_Task goal:_
Write out exactly the first lines of the listing, ending on the line that contains "Calculations on CdHg3Se8Zn4".

_Provided data:_
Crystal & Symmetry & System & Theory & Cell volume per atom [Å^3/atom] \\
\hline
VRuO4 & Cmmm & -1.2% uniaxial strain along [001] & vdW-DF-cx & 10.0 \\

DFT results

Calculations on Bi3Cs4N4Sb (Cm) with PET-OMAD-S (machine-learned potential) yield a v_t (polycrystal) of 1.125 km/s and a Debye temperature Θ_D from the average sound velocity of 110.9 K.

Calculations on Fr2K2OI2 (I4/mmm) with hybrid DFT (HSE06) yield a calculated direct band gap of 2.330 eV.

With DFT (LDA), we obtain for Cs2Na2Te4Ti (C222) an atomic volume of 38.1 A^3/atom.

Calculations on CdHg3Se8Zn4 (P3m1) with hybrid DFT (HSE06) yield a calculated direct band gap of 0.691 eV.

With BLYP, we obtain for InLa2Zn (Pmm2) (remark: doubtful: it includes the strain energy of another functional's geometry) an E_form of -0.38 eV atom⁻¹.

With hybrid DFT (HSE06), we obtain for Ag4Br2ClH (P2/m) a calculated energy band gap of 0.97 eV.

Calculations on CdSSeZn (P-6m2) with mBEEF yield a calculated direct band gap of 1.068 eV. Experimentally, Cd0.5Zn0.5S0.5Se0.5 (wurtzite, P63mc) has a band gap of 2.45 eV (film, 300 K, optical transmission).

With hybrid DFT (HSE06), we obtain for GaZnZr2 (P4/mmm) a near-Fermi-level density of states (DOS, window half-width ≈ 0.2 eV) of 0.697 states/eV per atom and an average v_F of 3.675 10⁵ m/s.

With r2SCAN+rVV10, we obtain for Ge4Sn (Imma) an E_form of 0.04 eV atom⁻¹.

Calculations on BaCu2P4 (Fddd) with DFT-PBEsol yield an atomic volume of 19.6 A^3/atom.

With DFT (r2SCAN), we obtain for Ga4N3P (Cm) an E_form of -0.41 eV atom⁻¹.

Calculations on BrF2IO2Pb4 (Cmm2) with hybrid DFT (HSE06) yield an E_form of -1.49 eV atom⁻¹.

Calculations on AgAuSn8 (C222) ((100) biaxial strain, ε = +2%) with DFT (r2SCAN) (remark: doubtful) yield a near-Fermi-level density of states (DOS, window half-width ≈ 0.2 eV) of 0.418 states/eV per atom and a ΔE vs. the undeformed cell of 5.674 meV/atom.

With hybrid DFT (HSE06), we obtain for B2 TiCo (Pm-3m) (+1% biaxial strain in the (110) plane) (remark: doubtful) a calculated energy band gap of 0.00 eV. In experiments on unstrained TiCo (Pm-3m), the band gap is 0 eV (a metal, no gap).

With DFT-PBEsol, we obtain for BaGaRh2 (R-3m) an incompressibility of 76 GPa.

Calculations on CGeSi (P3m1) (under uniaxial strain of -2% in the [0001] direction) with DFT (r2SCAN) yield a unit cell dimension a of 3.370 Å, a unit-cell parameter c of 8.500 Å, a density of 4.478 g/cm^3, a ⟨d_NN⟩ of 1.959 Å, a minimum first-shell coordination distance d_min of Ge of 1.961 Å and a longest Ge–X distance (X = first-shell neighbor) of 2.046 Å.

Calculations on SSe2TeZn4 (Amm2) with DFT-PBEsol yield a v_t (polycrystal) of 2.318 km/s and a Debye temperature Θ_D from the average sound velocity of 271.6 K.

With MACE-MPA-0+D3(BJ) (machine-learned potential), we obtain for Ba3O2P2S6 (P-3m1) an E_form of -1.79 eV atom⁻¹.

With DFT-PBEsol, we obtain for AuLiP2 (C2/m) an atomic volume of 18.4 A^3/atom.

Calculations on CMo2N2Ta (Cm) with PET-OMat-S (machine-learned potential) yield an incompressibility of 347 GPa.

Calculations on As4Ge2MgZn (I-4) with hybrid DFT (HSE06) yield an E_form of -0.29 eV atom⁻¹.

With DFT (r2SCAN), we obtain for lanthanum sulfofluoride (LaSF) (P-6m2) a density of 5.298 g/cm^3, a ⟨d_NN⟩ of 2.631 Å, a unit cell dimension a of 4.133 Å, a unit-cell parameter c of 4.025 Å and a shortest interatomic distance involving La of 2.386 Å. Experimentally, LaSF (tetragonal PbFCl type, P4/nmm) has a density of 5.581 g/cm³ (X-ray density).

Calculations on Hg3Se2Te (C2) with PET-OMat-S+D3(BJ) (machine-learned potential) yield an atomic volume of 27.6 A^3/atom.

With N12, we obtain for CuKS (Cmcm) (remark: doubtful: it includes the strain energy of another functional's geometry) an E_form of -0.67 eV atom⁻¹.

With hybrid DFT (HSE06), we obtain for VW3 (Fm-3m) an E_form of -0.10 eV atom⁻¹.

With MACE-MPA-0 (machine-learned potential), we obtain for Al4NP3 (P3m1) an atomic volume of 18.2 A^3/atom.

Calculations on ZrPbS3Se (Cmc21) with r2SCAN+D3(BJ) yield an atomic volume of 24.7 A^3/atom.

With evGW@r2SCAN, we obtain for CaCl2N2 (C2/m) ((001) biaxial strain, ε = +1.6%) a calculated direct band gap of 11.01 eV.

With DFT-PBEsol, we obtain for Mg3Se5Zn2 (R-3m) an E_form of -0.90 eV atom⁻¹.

_Reply:_
Crystal & Symmetry & System & Theory & Cell volume per atom [Å^3/atom] \\
\hline
VRuO4 & Cmmm & -1.2% uniaxial strain along [001] & vdW-DF-cx & 10.0 \\

DFT results

Calculations on Bi3Cs4N4Sb (Cm) with PET-OMAD-S (machine-learned potential) yield a v_t (polycrystal) of 1.125 km/s and a Debye temperature Θ_D from the average sound velocity of 110.9 K.

Calculations on Fr2K2OI2 (I4/mmm) with hybrid DFT (HSE06) yield a calculated direct band gap of 2.330 eV.

With DFT (LDA), we obtain for Cs2Na2Te4Ti (C222) an atomic volume of 38.1 A^3/atom.

Calculations on CdHg3Se8Zn4 (P3m1) with hybrid DFT (HSE06) yield a calculated direct band gap of 0.691 eV.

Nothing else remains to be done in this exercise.